Language identification results
After running language identification, you can review the operation report to get an overview of the results. See Viewing the Language Identification Summary.
We then recommend using language identification results to organize your workflow. See Using language identification results to drive workflow.
Viewing the Language Identification Summary
You can use the Language Identification Summary to quickly assess the results of the language identification operation. On the Structured Analytics Set console, click the View Language Identification Summary link to open the report.
The report contains the following sections:
- Primary Languages Summary - displays a breakdown of languages identified by percentage in a bar chart.
- Primary Language - table lists the total number of documents and percentage of documents identified for each primary language.
- Secondary Languages Summary - table lists the total number of documents and percentage of documents identified for each secondary language. Secondary languages may have more or fewer total documents than the primary language list. This is because the operation may identify no secondary languages or up to two secondary languages for a given document.
Your report may also include the following designations:
- Other - indicates documents containing some text that can't be identified, such as numeric data or unknown languages. This designation is also used when there are more than three languages identified in the document.
- Unable to identify language - indicates documents containing no extracted text.
Using language identification results to drive workflow
To review your language identification results, we recommend creating a Languages view on the Documents tab. For more information on creating views,
- (Optional) Doc ID Beg or Control Number - the document identifier. Select the field used as the document identifier in your workspace. The view defaults to an ascending sort on Artifact ID.
- Primary Language - the primary language identified in each record. The primary language is the language found with the highest percentage of use in a document.
- Docs_Languages - the primary and secondary (if any) languages represented in the document's text along with their percentages. This multi-object field contains the language alongside its corresponding percentage value, and it is useful for displaying in views.
Note: You may want to review secondary language information before batching documents for review.
- Docs_Languages::Language - this fixed-length field contains the languages identified in a document's extracted text. This field can be used for searching for a certain language along with a percentage value using the Docs_Languages::Percentage field.
- Docs_Languages::Percentage - this whole number field contains the percentage values for each language identified in a document's extracted text. The total percentage for a given document equals 100%. This field can be used to search for a percentage along with a certain language using the Docs_Languages::Language field.

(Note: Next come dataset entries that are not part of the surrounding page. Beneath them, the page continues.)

Computed values

SnPb4Se5S (C2/m) by DFT (PBEsol) (remark: doubtful: the cell and its end members may not have kept one structure) → energy of mixing from Sn5Se5S and Pb5Se5S in the C2/m structure -4.508 meV/atom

monoclinic Nb2VSe4 in C2/m, #12 by PBEsol+DMFT (remark: not the ground state) => largest persistent d-electron local moment in the paramagnet 2.589 μ_B, highest instantaneous on-site magnetic moment of the d electrons 2.854 μ_B
tetragonal Cr4NiGaS8 in I-4m2, #119 by PBEsol+DMFT => largest persistent d-electron local moment in the paramagnet 2.974 μ_B, highest instantaneous on-site magnetic moment of the d electrons 3.226 μ_B
CrZr2TaC4 in Cmmm by PBEsol+DMFT => largest persistent d-electron local moment in the paramagnet 2.058 μ_B, highest instantaneous on-site magnetic moment of the d electrons 2.635 μ_B
orthorhombic Cu2Fe3Al3 in Immm, #71 by PBEsol+DMFT => largest persistent d-electron local moment in the paramagnet 0.964 μ_B, highest instantaneous on-site magnetic moment of the d electrons 1.896 μ_B, quasiparticle mass enhancement 2.017
L10 VIr in P4/mmm, #123, magnesium substitutional on vanadium, 1 in 16 by PBEsol+DMFT => largest persistent d-electron local moment in the paramagnet 0.340 μ_B, highest instantaneous on-site magnetic moment of the d electrons 1.882 μ_B
triclinic CuI3 in P-1, #2, neutral iodine monovacancy (site 1 of 3), 32-atom cell by PBEsol+DMFT => largest persistent d-electron local moment in the paramagnet 0.017 μ_B, highest instantaneous on-site magnetic moment of the d electrons 0.246 μ_B
rhombohedral Hf2CrMn3 in R-3m, #166 by PBEsol+DMFT => largest persistent d-electron local moment in the paramagnet 0.665 μ_B, highest instantaneous on-site magnetic moment of the d electrons 2.126 μ_B
trigonal TiMnTe4 in P-3m1, #164, neutral titanium monovacancy, 24-atom cell by PBEsol+DMFT => largest persistent d-electron local moment in the paramagnet 3.144 μ_B, highest instantaneous on-site magnetic moment of the d electrons 3.367 μ_B
lithium niobate-type magnesium titanate, bromine substitutional on oxygen, 1 in 24 by PBEsol+DMFT => largest persistent d-electron local moment in the paramagnet 0.909 μ_B, highest instantaneous on-site magnetic moment of the d electrons 1.403 μ_B
rhombohedral CaNi4O8 in R-3m, #166, copper substitutional on nickel (site 1 of 2), 1 in 8 by PBEsol+DMFT => largest persistent d-electron local moment in the paramagnet 1.798 μ_B, highest instantaneous on-site magnetic moment of the d electrons 1.854 μ_B
monoclinic Mn5Fe2 (001) surface in C2/c, #15, 9.4 Å film by PBEsol+DMFT => largest persistent d-electron local moment in the paramagnet 3.144 μ_B, highest instantaneous on-site magnetic moment of the d electrons 3.420 μ_B
tetragonal Ba2Nb5O9 in P4/mmm, #123, nitrogen substitutional on oxygen (site 4 of 4), 1 in 18 by PBEsol+DMFT => largest persistent d-electron local moment in the paramagnet 0.150 μ_B, highest instantaneous on-site magnetic moment of the d electrons 1.563 μ_B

First-principles data

Compound & System & Theory & Remark & Mean bond length of La [Å] & Shortest bond of La [Å] & Effective coordination number of La & Largest displacement of La from its ideal site [Å] & Mean bond length of Lu [Å] & Shortest bond of Lu [Å] \\
\hline
perovskite-structured LaLuO$_3$ & (001) epilayer with +1% biaxial strain, sp. gr. P21/m & r2SCAN+rVV10 & not checked against measurements & 2.489 & 2.373 & 5.7 & 0.30 & 2.197 & 2.167 \\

DFT results

double perovskite Ba2YBiO6 (space group Fm-3m, No. 225)
functional: DFT-r2SCAN
modulus of elasticity in shear: 76 GPa
Young's modulus: 190 GPa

You can Relativity's Pivot tool to assess the distribution of primary languages identified across the document set. To pivot on primary language:
- On the Documents tab, click Add Widget, and then select Pivot to add a new Pivot widget to your dashboard.
- Set Group By... to Email From, and set Pivot On... to Primary Language.
- Select Line Chart for the Default Display Type.
- Select Email From for the Sort On field.
- Select DESC for the Sort Order.
- Click Add Pivot.
- Click the icon in the top right corner of the Pivot widget to select options for adjusting the display or click Save to name and save the Pivot Profile so that you can easily view it later..
Based on the relative distribution of primary languages identified, create saved searches for each set that you want to group for batching.
Using these saved searches, create batches of the document sets for review.